Years passed and, with her daughter being older, Olexy wanted to expand and also get back into the city. Thus she opened Talula’s Garden in 2011 and the adjacent cafe, Talula’s Daily, in 2013. 


Talula's Garden // 34th Street File Photo


Having lived and worked near Washington Square for many years, Olexy knew the area well, and she knew this vacant art deco building facing the park had space for an attached garden—it was the perfect home for Talula’s Garden. 

“I wanted to emulate my mission in the space,” Olexy says. “Because in Philadelphia, you know, a lot of the outdoor seating you’re sitting on a sidewalk, but what’s cool there is you’re sitting at a hideaway secret garden.”

Olexy didn’t look at other locations and got right to work. She made the decor “simple and fluid,” with wooden tables, antique collected plates, and water glasses made out of old wine bottles that were smoothed and finished, ornamenting the candlelit tables perfectly.  “I try to use things that are a little less commercial and more household, you know, things that you would see in a nice home,” she says. 

Her attention to detail, ambiance, locality, and facilitating connections are all key parts of Olexy’s day–to–day mission. Every night she wants to treat her guests to a wonderful dinner party. Each element—from how they're greeted at the door, seated at their table, told of allergens, and are helped with their food selection—is a key ingredient to making them feel at home in her restaurant. 

Two years after the successful opening of Talula’s Garden, the addition of Talula’s Daily next door was Olexy’s way of showing Philadelphia her “commitment to all things food, not just like dinner service at a posh restaurant.” 

Olexy notes that the trimmings of well–butchered steaks from one restaurant on one night can be ground into burgers for the cafe on the next.
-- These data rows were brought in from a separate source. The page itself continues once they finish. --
Calculated properties

1. BaPdO3 (space group P63mc): MACE-MPA-0 (machine-learned potential) bulk modulus 62 GPa
2. HfRhPb (space group Pnma), on the lattice of HfRhGe: PET-OMAD-S (machine-learned potential) bulk modulus 286 GPa
3. NbMo (space group C2/m): HSEsol bulk modulus 241 GPa
4. K2Au (space group P6/mmm): PET-OMAD-S (machine-learned potential) bulk modulus 12 GPa
5. LaLiCdAs2 (space group P3m1): DFT-r2SCAN bulk modulus 60 GPa
6. V5Co7 (space group C2/m): PET-OMat-S (machine-learned potential) bulk modulus 205 GPa
7. ZnGaAlSe3Te (space group P1): SevenNet-l3i5 (machine-learned potential) bulk modulus 35 GPa
8. GaAl4As5 (space group I-4m2): DFT-PBEsol bulk modulus 72 GPa
9. PdLi8 (space group I4/mmm): MACE-MPA-0 (machine-learned potential) bulk modulus 23 GPa
10. Cd3SnSi2O8 (space group C2/m): SevenNet-l3i5 (machine-learned potential) bulk modulus 54 GPa
11. SrCo2NiF8 (space group P2/m): DFT-PBEsol (remark: not the ground state) bulk modulus 67 GPa
12. VFe5Al4 (space group P4/mmm): DFT-PBEsol bulk modulus 205 GPa
13. Ba2AlO3Br (space group P4/nmm): DFT-PBEsol bulk modulus 39 GPa
14. VMnAl2 (space group P4/mmm): DFT-PBEsol bulk modulus 141 GPa
15. UPTe (space group P4/nmm): DFT-PBEsol bulk modulus 87 GPa
16. La2Y2PtCu3 (space group Cm): MACE-MPA-0 (machine-learned potential) bulk modulus 53 GPa
17. VIr7 (space group P-6m2): DFT-PBEsol bulk modulus 370 GPa
18. RbKZnS (space group F-43m): DFT-r2SCAN bulk modulus 20 GPa
19. LiO2I (space group P4_2/ncm): rev-vdW-DF2 bulk modulus 42 GPa
20. fcc Ar: PET-OMAD-S+D3(BJ) (machine-learned potential) bulk modulus 2 GPa; vs experimental value: bulk modulus = 2.7 GPa (solid, temperature above 0 K)
21. Cr2TaWN4 (space group P3): PET-OMat-S (machine-learned potential) bulk modulus 184 GPa
22. SiSn (space group I-4): DFT-PBEsol bulk modulus 63 GPa
23. CoNi4Al5 (space group P3m1): MACE-MPA-0 (machine-learned potential) bulk modulus 141 GPa
24. RbBe4As3 (space group P4/mmm): BEEF-vdW bulk modulus 45 GPa
25. FePd3Cu (space group Cmcm): EAM (force field) bulk modulus 169 GPa
26. NpSb (space group P4/mmm): DFT-HSE06 (remark: doubtful: it relaxed to a cell whose proportions differ from the given one's by over 8%) bulk modulus 65 GPa
27. HfNi4Zn2Ge (space group P4/mmm): DFT-PBEsol bulk modulus 172 GPa
28. CuCo2Al3 (space group I4/mmm): DFT-r2SCAN bulk modulus 176 GPa
29. Be2Ge2P3Sb (space group C2): PET-MAD-S 1.6 (machine-learned potential) bulk modulus 76 GPa
30. Al5PtPd2 (space group I4/mmm), on the lattice of Al5PtNi2: DFT-PBEsol bulk modulus 227 GPa
31. Sr2TaPt4Si3 (space group P-4m2): DFT-PBEsol bulk modulus 137 GPa
32. Al (space group Fm-3m): DFT-HSE06 bulk modulus 82 GPa; vs experimental value: bulk modulus = 76 GPa (fcc, 298 K, from elastic constants)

Her mission with the cafe is to provide better food choices to patrons that are also sustainable. 

Because of the Daily’s freeform menu, which is reprinted on paper each day according to the freshness and seasonality of ingredients, Olexy has created “a forum to use things” and really carry out her farm–to–table mission in a way most restaurants are unable to.

Even after the massive success of the series of "Talula’s" restaurants, Olexy wasn’t finished making her impact on Philadelphia. In 2017, she and Starr collaborated once again to open The Love, one of Rittenhouse Square’s hottest restaurants. While many thought her choice of name, The Love, was “risky,” Olexy stood by it resolutely. 
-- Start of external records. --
Computed values

RPBE predicts that a (001) slab of tetragonal ErRuSi in P4/nmm has an adsorption energy of whole N2 in RPBE of -0.33 eV.
VASP (PBEsol with hybrid band edges) gives GaP doped to 10^16.8 cm⁻³ with zinc, grown at 850 °C in 10^−2 bar of hydrogen with the anion chemical potential a fraction 0.25 of the way from the anion-poor to the anion-rich limit, and subsequently annealed at 500 °C a log10 of the holes per cm³ of 16.78, a log10 of the solubility per cm³ of 19.10 and a supersaturation of -0.946 eV.
r²SCAN+rVV10 predicts that trigonal CaMg2Bi2 in P-3m1 has a density of 5.66 g/cm³, an energy above competing phases of -93 meV/atom and a cohesive energy of 2.89 eV/atom. In the lab, it shows a density of 5.8 g/cm³ (Al2CaSi2 type, direct density measurement).
RPBE harmonic vibrations gives Pd3In on Rh(111) at 170 °C and +1.5% strain a M-CO stretch of atop CO of 408 cm⁻¹.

Computed values

[HSE06] Hf₂ZrScNb₄ (Cmm2, orthorhombic), 2:2 superlattice: N(E) within ~0.4 eV of EF = 1.100 states/eV per atom
[LDA] Ta₄Al₃Si₃ (P2/m, monoclinic), 1:1 superlattice: N(E) within ~0.4 eV of EF = 0.457 states/eV per atom
[LDA] Ni₂Au (P3̄m1, trigonal): N(E) within ~0.4 eV of EF = 1.458 states/eV per atom, near-EF spin polarization = -53.78 %, maximum local spin moment = 0.552 Bohr magnetons
[r2SCAN] MoCr₅AlGa (Pmm2, orthorhombic), 1:1 superlattice: N(E) within ~0.4 eV of EF = 0.637 states/eV per atom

DFT results

Ni4GeSi in Pmn21, -1% uniaxial strain along [010]; PET-MAD-S 1.6 (machine-learned potential); elastic strain energy: 0.504 meV atom⁻¹; uniaxial stress σ (positive in tension): -1.495 GPa
monoclinic WMo5N6 in C2/m, +4.5% shear, axes [100] and [010]; PET-OMat-S (machine-learned potential); elastic strain energy: 16.72 meV atom⁻¹; shearing stress: 11.73 GPa
trigonal platinum disulphide (PtS2) in P-3m1, uniaxial strain ε = -1% along [11-20]; PBE+D3(BJ); elastic strain energy: 0.920 meV atom⁻¹; uniaxial stress σ (positive in tension): -1.718 GPa
HgCdSe2 in P3m1, +1.5% shear strain between [1-100] and [0001]; Stillinger-Weber (force field); elastic strain energy: 0.439 meV atom⁻¹; shearing stress: 0.333 GPa
rock-salt HfN in Fm-3m, +1.5% biaxial strain in the (001) plane; MACE-MPA-0 (machine-learned potential); elastic strain energy: 8.516 meV atom⁻¹; half-trace of the in-plane stress tensor (compression negative): 7.531 GPa
hexagonal Sb2Te in P-3m1, +0.5% biaxial strain in the (0001) plane; PBE+D3(BJ); elastic strain energy: 0.337 meV atom⁻¹; half-trace of the in-plane stress tensor (compression negative): 0.387 GPa
PbO, sheet, +1.5% uniaxial strain in its plane, at right angles to a shortest lattice vector; DFT-PBE; elastic strain energy: -0.025 meV atom⁻¹; σ2D (uniaxial, tensile positive): -0.012 N/m
hexagonal TiNbAlC in P-6m2, -0.8% (0001) biaxial strain; PET-OMAD-S (machine-learned potential); elastic strain energy: 1.754 meV atom⁻¹; half-trace of the in-plane stress tensor (compression negative): -2.536 GPa
monoclinic ordered Mg0.5Zn0.5Se in Cm, +1.6% (100) biaxial strain, out-of-plane dimension fixed; PET-MAD-S 1.6 (machine-learned potential); elastic strain energy: 4.697 meV atom⁻¹; half-trace of the in-plane stress tensor (compression negative): 1.857 GPa
In2NP in Pmc21, +2% uniaxial strain along [100]; SevenNet-l3i5+D3(BJ) (machine-learned potential); elastic strain energy: 1.707 meV atom⁻¹; uniaxial stress σ (positive in tension): 1.377 GPa
Sr2AlNbO6 in P4/mmm, +1.6% biaxial strain in the (001) plane, other dimensions held; optB88-vdW; elastic strain energy: 8.089 meV atom⁻¹; half-trace of the in-plane stress tensor (compression negative): 6.457 GPa
orthorhombic Ba2Ta2O7 in Imma, +0.75% (010) biaxial strain; DFT-PBE; elastic strain energy: 1.075 meV atom⁻¹; half-trace of the in-plane stress tensor (compression negative): 1.716 GPa
monoclinic ordered W0.4Mo0.6 in C2/m, uniaxial ε_[001] = +2%, ε⊥ = 0; EAM (force field); elastic strain energy: 8.738 meV atom⁻¹; uniaxial stress σ (positive in tension): 8.656 GPa
2H-zinc monosulfide, uniaxial ε_[0001] = +2.25%, ε⊥ = 0; Stillinger-Weber (force field); elastic strain energy: 3.131 meV atom⁻¹; uniaxial stress σ (positive in tension): 2.218 GPa
In2Ga3PSb4 in R3m, -1% biaxial strain in the (10-10) plane; DFT-PBE; elastic strain energy: 1.752 meV atom⁻¹; half-trace of the in-plane stress tensor (compression negative): -0.885 GPa
cubic NbFeCoSi in F-43m, uniaxial strain ε = -3% along [110]; CHGNet 0.3.0 (machine-learned potential); elastic strain energy: -2.373 meV atom⁻¹; uniaxial stress σ (positive in tension): 0.730 GPa
tetragonal BiSi2NbO8 in I-4m2, uniaxial strain ε = +0.75% along [001]; PET-OMat-S (machine-learned potential); elastic strain energy: 0.701 meV atom⁻¹; uniaxial stress σ (positive in tension): 2.488 GPa
monoclinic Ge2CO6 in C2, +0.8% (001) biaxial strain; SevenNet-l3i5+D3(BJ) (machine-learned potential); elastic strain energy: 0.497 meV atom⁻¹; half-trace of the in-plane stress tensor (compression negative): 0.872 GPa
monoclinic ordered Zr0.5Hf0.5O2 in P2_1/c, uniaxial strain ε = -2.25% along [001]; MACE-MPA-0+D3(BJ) (machine-learned potential); elastic strain energy: 3.365 meV atom⁻¹; uniaxial stress σ (positive in tension): -3.599 GPa
hexagonal Mn3Ir in P6_3/mmc, +5.4% shear, axes [1-100] and [0001]; MACE-MPA-0 (machine-learned potential); elastic strain energy: 8.742 meV atom⁻¹; shearing stress: 4.347 GPa
tetragonal Ba2PbSnO6 in P4/mmm, uniaxial strain ε = +1.5% along [100]; MACE-MPA-0 (machine-learned potential); elastic strain energy: 1.744 meV atom⁻¹; uniaxial stress σ (positive in tension): 2.390 GPa
hexagonal CaFCl in P6_3/mmc, +2% (11-20) biaxial strain; DFT-r2SCAN; elastic strain energy: 2.971 meV atom⁻¹; half-trace of the in-plane stress tensor (compression negative): 1.272 GPa
CdZnO2 in Cm, -3% biaxial strain in the (001) plane; DFT-PBEsol; elastic strain energy: 8.921 meV atom⁻¹; half-trace of the in-plane stress tensor (compression negative): -3.554 GPa
tetragonal ordered TlTa0.5Nb0.5O3 in P4/mmm, uniaxial strain ε = +1% along [110]; DFT (LDA) (remark: doubtful: it includes the strain energy of another functional's geometry); elastic strain energy: 2.517 meV atom⁻¹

“I wanted to pepper the city with another one that says, ‘here’s another place that really cares about what they do,'” Olexy says. “I was like, ‘What would be a good compliment to Talula’s?’ And I was like, ‘You know, I want to do something on the other side of the city, and the spirit of The Love is do something that cares about the environment and cares about the mission of good food choices and local seasonal eating—and I want to do it smack in the center of the shopping district.'”

Olexy has taken her mission of farm–to–table and good food choices to The Love, and its soaring reviews and sought–after reservations speak highly of its success. Her aim was to be both creative yet simplistic, casual yet elegant. Everything from the warm chive butter and homemade rolls to the booths intended to emulate the comfort of a home sofa, adds to the homeyness she wants her customers to feel.

"They’re crazy businesses, big operations," she says. "The heart of it is taking care of people. It's like a little family. Like right now. It’s little pieces of the puzzle, and if you’re good at it, you can handle them all.”